WORK TO COMPLETE -> According to the text on backup_label and recovery situations, what error happens at the start of recovery if backup_label.pending and recovery.signal exist? Please answer in a few words.

EXERCISE TEXT ->
■ ■ ■
So, let me clarify the situations;
(1) If backup_label and recovery.signal exist, the recovery starts safely.
This is the normal case of recovery from the base backup.
(2)If backup_label.pending and recovery.signal exist, as described above,
PANIC error happens at the start of recovery. This case can happen
if the operator forgets to rename backup_label.pending, i.e.,
operation mistake. So, after PANIC, the operator needs to fix her or
his mistake (i.e., rename backup_label.pending) and restart
the recovery.
(3) If backup_label.pending exists but recovery.signal doesn't, the server
ignores (or removes) backup_label.pending and do the recovery
starting the pg_control's REDO location. This case can happen if
the server crashes while an exclusive backup is in progress.
So crash-in-the-middle-of-backup doesn't prevent the recovery from
starting in this idea.
■ ■ ■
LISTED ENTRIES ->
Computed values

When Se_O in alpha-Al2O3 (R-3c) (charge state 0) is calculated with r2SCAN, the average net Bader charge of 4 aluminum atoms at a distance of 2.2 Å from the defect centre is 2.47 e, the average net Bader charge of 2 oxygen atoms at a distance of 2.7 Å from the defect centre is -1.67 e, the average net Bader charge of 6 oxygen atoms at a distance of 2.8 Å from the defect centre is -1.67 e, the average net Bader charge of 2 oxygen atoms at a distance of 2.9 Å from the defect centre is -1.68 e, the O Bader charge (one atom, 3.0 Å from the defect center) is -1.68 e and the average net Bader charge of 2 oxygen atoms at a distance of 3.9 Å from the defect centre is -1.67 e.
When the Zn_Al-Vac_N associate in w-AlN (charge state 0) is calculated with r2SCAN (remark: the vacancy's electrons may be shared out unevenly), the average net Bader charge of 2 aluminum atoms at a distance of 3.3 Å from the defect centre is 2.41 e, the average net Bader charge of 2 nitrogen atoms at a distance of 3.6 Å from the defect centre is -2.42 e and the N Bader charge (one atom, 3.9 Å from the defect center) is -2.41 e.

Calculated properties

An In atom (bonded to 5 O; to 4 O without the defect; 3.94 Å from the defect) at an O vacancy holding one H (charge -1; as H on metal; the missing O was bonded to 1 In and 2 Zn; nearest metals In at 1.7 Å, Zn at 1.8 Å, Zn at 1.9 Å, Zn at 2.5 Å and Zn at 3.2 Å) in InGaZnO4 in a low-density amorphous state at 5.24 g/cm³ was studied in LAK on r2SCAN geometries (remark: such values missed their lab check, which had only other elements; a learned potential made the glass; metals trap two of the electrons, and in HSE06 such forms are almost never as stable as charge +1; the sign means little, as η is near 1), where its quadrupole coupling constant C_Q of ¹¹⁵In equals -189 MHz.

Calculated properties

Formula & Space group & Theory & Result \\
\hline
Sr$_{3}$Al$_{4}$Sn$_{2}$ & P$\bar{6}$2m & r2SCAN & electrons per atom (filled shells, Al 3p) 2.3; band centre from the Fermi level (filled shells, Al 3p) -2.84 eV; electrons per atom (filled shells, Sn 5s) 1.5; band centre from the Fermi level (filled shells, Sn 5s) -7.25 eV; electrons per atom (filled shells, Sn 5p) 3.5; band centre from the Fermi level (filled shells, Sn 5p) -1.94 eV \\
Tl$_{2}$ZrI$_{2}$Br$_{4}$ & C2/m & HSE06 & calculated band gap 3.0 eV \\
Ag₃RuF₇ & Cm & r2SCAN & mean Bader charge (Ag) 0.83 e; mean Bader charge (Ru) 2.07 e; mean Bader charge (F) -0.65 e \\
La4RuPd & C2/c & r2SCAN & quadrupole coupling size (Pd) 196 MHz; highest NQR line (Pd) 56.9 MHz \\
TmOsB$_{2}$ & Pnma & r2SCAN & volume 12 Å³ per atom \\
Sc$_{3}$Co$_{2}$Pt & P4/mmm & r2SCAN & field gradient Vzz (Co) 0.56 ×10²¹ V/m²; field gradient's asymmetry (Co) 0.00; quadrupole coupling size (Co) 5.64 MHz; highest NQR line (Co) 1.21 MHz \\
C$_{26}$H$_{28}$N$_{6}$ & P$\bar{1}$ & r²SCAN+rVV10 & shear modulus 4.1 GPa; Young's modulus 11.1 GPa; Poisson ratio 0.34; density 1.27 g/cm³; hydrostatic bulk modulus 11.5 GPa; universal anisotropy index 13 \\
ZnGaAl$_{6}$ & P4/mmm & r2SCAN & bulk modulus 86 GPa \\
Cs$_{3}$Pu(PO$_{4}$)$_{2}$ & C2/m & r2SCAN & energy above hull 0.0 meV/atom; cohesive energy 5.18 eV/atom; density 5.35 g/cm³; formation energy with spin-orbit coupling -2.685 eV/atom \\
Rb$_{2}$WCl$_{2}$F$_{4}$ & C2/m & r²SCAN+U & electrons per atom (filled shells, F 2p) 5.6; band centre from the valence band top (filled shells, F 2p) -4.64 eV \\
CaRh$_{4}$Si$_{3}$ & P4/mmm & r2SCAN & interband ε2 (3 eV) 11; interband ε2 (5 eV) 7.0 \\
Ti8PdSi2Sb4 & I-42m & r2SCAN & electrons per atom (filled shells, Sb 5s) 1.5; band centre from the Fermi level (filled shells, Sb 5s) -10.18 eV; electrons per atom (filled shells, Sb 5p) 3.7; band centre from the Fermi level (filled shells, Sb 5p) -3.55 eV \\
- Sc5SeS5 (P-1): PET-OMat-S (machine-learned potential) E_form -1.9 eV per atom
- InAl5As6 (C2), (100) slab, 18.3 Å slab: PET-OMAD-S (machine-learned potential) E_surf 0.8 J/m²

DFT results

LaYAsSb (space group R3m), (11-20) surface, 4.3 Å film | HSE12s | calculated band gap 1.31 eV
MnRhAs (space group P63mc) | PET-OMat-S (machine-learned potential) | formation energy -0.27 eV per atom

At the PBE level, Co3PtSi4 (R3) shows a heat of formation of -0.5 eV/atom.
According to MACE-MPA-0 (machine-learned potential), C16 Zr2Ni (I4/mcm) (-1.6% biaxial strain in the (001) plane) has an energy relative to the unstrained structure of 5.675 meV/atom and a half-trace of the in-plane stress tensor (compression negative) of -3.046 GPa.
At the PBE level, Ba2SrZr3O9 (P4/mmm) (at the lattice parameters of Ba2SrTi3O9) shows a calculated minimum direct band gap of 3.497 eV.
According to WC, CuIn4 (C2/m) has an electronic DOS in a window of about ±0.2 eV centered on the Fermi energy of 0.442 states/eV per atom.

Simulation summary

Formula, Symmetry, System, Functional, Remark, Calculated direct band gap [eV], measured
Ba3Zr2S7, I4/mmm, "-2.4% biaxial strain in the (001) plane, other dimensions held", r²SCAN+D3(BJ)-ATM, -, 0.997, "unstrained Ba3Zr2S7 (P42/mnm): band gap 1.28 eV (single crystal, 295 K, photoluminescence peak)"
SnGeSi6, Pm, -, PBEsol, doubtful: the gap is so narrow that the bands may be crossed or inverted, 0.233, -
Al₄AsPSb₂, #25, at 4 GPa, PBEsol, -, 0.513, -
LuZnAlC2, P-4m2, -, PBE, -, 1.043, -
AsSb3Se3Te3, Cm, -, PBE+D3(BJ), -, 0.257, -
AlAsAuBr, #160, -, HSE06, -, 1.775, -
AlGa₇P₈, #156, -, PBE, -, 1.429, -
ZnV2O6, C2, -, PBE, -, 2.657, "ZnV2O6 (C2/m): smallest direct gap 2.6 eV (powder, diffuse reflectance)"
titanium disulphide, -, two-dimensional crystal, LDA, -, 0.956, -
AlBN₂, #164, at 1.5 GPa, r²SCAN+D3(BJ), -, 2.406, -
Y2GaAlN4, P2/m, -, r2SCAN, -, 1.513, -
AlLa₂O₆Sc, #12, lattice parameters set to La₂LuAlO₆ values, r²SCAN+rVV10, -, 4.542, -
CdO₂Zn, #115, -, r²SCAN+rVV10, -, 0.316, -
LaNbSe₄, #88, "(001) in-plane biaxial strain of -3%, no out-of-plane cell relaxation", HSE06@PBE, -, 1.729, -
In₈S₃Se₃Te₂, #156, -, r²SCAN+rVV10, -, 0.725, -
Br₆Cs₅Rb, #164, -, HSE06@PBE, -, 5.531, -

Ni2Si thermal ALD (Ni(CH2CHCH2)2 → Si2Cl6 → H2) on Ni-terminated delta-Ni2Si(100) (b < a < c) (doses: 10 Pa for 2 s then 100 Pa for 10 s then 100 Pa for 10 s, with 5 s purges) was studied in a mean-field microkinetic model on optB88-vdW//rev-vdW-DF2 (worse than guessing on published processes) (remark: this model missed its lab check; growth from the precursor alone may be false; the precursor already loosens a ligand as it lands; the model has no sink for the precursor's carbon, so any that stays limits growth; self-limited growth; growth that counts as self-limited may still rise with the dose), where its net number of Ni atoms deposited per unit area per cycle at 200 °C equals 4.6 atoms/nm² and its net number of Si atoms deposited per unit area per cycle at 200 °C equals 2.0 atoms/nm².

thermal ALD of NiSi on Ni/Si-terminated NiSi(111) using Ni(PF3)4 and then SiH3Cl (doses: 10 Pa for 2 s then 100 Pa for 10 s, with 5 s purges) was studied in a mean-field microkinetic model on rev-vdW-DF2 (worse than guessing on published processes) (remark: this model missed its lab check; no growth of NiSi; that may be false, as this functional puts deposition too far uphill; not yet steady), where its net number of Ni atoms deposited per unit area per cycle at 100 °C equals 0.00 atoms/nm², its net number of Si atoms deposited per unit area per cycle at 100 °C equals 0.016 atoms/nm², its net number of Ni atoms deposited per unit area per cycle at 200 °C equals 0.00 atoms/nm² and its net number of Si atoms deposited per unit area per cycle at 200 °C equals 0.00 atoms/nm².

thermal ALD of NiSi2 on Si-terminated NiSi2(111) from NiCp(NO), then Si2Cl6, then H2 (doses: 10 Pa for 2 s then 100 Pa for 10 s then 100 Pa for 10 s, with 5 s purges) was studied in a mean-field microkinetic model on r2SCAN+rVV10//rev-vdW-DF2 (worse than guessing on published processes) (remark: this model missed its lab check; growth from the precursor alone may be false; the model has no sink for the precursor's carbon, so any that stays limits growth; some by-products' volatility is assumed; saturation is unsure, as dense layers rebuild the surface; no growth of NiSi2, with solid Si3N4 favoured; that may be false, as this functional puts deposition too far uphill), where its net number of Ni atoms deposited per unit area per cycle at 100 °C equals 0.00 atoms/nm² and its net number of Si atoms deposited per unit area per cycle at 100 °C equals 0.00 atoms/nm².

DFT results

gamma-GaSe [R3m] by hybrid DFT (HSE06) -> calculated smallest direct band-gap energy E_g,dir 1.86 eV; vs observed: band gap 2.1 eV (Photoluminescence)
■ ■ ■
RESULT -> A PANIC error.